A key motivation for model-based reinforcement learning is the promise of generalization / transfer of knowledge to new tasks. This work considers the problem of transferring models trained on offline datasets of observation-action pairs (no rewards) for a number of source tasks to a new target task for which we have access to a reward function. The proposed framework, dubbed Vid2Act, trains task-specific world models for individual source tasks, and then leverage the learned models during the transfer stage in which a new model is learned from scratch on the new task using online RL. Specifically, the source models are used to distill knowledge into the new student model, weighted by their relevance to the target task. Additionally, Vid2Act also uses a novel generative replay where the behavior policy for the target task is additionally provided with the embedding of an action generation model trained on source data. Experiments are conducted on visual DMControl + Meta-World tasks in an offline-to-online setting, and the proposed method is consistently on par or better than (seemingly) strong baselines.

优点

Paper is well written and easy to follow. The problem setting is timely, well motivated, and likely to be relevant to the ICLR community.
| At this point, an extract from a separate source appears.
[-8.289, 0.227, -11.662], [-4.244, 0.43, -11.662], [-12.484, 4.152, -11.548], [-4.247, 4.047, -11.414], [-12.491, 0.052, -11.473], [-8.359, 4.418, -11.302], [-10.398, 0.84, -10.252], [-2.089, 0.76, -10.196], [-2.086, 3.319, -10.28], [-6.288, 0.874, -10.15], [-10.426, 3.384, -10.216], [-6.339, 3.419, -10.132], [-2.073, 4.182, -7.866], [-10.419, -0.001, -7.836], [-10.446, 4.226, -7.811], [-2.086, 6.733, -7.8], [-6.26, 0.006, -7.786], [-6.253, 4.241, -7.734], [-8.362, 3.39, -6.615], [-8.359, 0.843, -6.606], [-4.144, 3.378, -6.619], [-4.157, 0.83, -6.605], [-12.522, 3.37, -6.616], [-12.508, 0.819, -6.619], [-4.17, 0.003, -4.214], [-4.17, 4.226, -4.214], [-12.511, 0.003, -4.214], [-12.511, 4.226, -4.214], [-8.341, 0.003, -4.214], [-8.341, 4.226, -4.214], [-6.256, 3.392, -3.01], [-6.256, 0.837, -3.01], [-2.085, 3.392, -3.01], [-2.085, 0.837, -3.01], [-10.426, 3.392, -3.01], [-10.426, 0.837, -3.01], [-2.085, 0.003, -0.602], [-2.085, 4.226, -0.602], [-10.426, 0.003, -0.602], [-10.426, 4.226, -0.602], [-6.256, 0.003, -0.602], [-6.256, 4.226, -0.602], [-4.17, 3.392, 0.602], [-4.17, 0.837, 0.602], [-12.511, 3.392, 0.602], [-12.511, 0.837, 0.602], [-8.341, 3.392, 0.602], [-8.341, 0.837, 0.602], [-12.511, 0.003, 3.01], [-12.511, 4.226, 3.01], [-8.341, 0.003, 3.01], [-8.341, 4.226, 3.01], [-4.17, 0.003, 3.01], [-4.17, 4.226, 3.01], [-2.085, 3.392, 4.214], [-2.085, 0.837, 4.214], [-10.426, 3.392, 4.214], [-10.426, 0.837, 4.214], [-6.256, 3.392, 4.214], [-6.256, 0.837, 4.214], [-10.44, -0.01, 6.603], [-10.447, 4.22, 6.623], [-6.216, -0.02, 6.606], [-6.232, 4.21, 6.621], [-2.083, -0.021, 6.605], [-2.118, 4.205, 6.622], [-8.33, 0.857, 7.726], [-8.338, 3.405, 7.789], [-0.027, 3.373, 7.808], [-12.512, 0.823, 7.812], [-4.176, 3.345, 7.871], [-4.15, 0.788, 7.844], [-8.344, 0.029, 10.109], [-4.007, 6.627, 10.217], [-8.344, 4.284, 10.185], [-0.16, 4.23, 10.197], [-0.125, 0.009, 10.221], [-4.224, 4.104, 10.288], [-10.426, 1.045, 11.18], [-6.21, 0.862, 11.206], [-10.511, 3.732, 11.358], [-2.081, 0.696, 11.59], [-2.14, 3.349, 11.658], [-6.376, 3.518, 11.645], [-10.114, 1.446, 13.353], [-6.525, 0.394, 13.337], [-1.897, 5.816, 13.547], [-3.96, 4.642, 13.933], [-7.901, 2.335, 14.034], [-10.378, 3.787, 14.061], [-6.301, 4.819, 14.065], [-8.656, 6.45, 14.254], [-0.186, 4.238, 14.159], [-2.267, 3.145, 14.386], [-11.206, 6.286, 14.472], [-5.382, 2.405, 14.502], [-4.44, 0.121, 14.568], [-12.24, 1.778, 14.659], [-2.098, 0.893, 15.094], [-8.364, 4.343, 15.234], [-0.304, 6.506, 16.384], [-9.676, 1.578, 16.345], [-6.533, 3.242, 16.478], [-3.431, 4.964, 16.381], [-6.783, 0.359, 16.441], [-3.894, 2.075, 16.469], [-10.183, 5.374, 16.506], [-0.505, 3.748, 16.539], [-2.536, 0.147, 17.403], [-11.888, 1.783, 17.266], [-5.605, 5.268, 17.303], [-8.784, 3.455, 17.47], [-11.934, 5.152, 18.235], [-8.735, 0.084, 17.93], [-2.497, 3.486, 18.017], [-5.653, 1.761, 18.179], [-0.665, 0.32, 19.163], [-10.065, 1.995, 19.153], [-3.795, 5.425, 19.133], [-6.933, 3.713, 19.19], [-0.286, 3.095, 19.213], [-9.619, 4.886, 19.213], [-3.364, 1.498, 19.213], [-6.554, 6.515, 19.189], [-1.53, 5.053, 20.123], [-10.938, 6.78, 20.179], [-4.674, 3.412, 20.146], [-7.808, 1.668, 20.141], [-10.916, 3.364, 20.976], [-7.817, 5.082, 21.015], [-1.558, 1.685, 20.98], [-4.684, 6.759, 20.953], [-0.256, 6.53, 21.943], [-9.591, 1.451, 21.979], [-3.345, 4.825, 21.916], [-6.504, 3.173, 21.964], [-0.666, 3.712, 21.968], [-10.098, 5.414, 21.989], [-3.864, 2.041, 21.968], [-6.934, 0.345, 21.984], [-2.554, 0.138, 22.876], [-11.864, 1.756, 22.947], [-5.569, 5.196, 22.935], [-8.759, 3.502, 23.02], [-11.954, 5.182, 23.808], [-8.702, 0.077, 23.808], [-2.494, 3.478, 23.768], [-5.687, 1.896, 23.848]]}}], "notes_on_the_results": {"notes": ["at electron barriers under 0.18 eV the Fermi level is inside r²SCAN's own conduction band, whose electrons may hold the barrier up", "the search could add or remove atoms at the chemical potentials given, as if from a reservoir, and the interface energy includes what that gained; had the two crystals been their only source, with pure elements left over, the same cells would give 1.30 J/m², or less if those elements reacted in turn", "the calculated gap is 0.2 to 0.4 eV narrower than the measured one"]}, "run_times": ["structure search with the learned potential PET-MAD, 4 runs (115 to 172 atoms): 672 to 1,170 s each on 16 vCPUs (AMD EPYC).", "r²SCAN relaxation in our DFT code, 4 runs (115 to 172 atoms): 109 to 278 s each on 16 vCPUs (AMD EPYC, Intel Xeon).", "r²SCAN single point in our DFT code (158 atoms): 804 s on 16 vCPUs (Intel Xeon).", "r²SCAN single point in our DFT code, 3 runs (115 to 172 atoms): 172 to 308 s each on 16 vCPUs (AMD EPYC, Intel Xeon)."]}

There is sufficient discussion of related work to contextualize the technical contributions.
Experiments are conducted on standard benchmarks and the overall experimental design appears to be rigorous. The authors compare their proposed method against seemingly strong baselines.
Ablations are useful for understanding the relative importance of each component.

缺点

While the technical contributions are interesting and the proposed method empirically appears to be competitive, the paper currently lacks analysis and insights into why the method works well. The authors repeatedly note that the design of the distillation loss and task weighting permits transfer of knowledge across tasks even when the tasks are seemingly dissimilar (and the results in Figure 5 empirically show that this seems to be the case), but I feel that the paper could be a lot more insightful if it wasn't strictly focused on beating the baselines. For example, it would be helpful to visualize how the task weights change over the course of training, and whether the discovered task similarities match human intuition / are semantically meaningful.
The paper lacks discussion of limitations. For example, what if source tasks are distinctly different? E.g. transferring the DMControl source models to Meta-World and vice-versa. Would there be any benefit of pretraining compared to simply training a world model from scratch on the target task? What would the task weights look like in this setting? What are other likely failure modes / limitations of the proposed method? Experiments are only conducted with offline datasets that consist purely of expert behavior. Would the proposed method work for offline datasets of mixed-quality behavior?

问题

Addressing my comments listed in the weaknesses section is most likely to change my opinion. However, I'd also like the authors to clarify the following:

In the case of the DMControl experiments, the authors only consider target tasks using the Quadruped embodiment which is not included in the offline dataset. Why did the authors choose these particular tasks for transfer? What would the results look like for a transfer setting in which the target task is a seen embodiment but unseen task? Intuitively, I would expect transfer to be most effective in this setting, since the dynamics are exactly the same -- only the task (reward function) is new. The Meta-World experiments don't quite cover this setting since objects and thus dynamics differ even though it is the same robot.
Code is provided as supplementary material. Are the authors committed to open-sourcing their code in case of acceptance?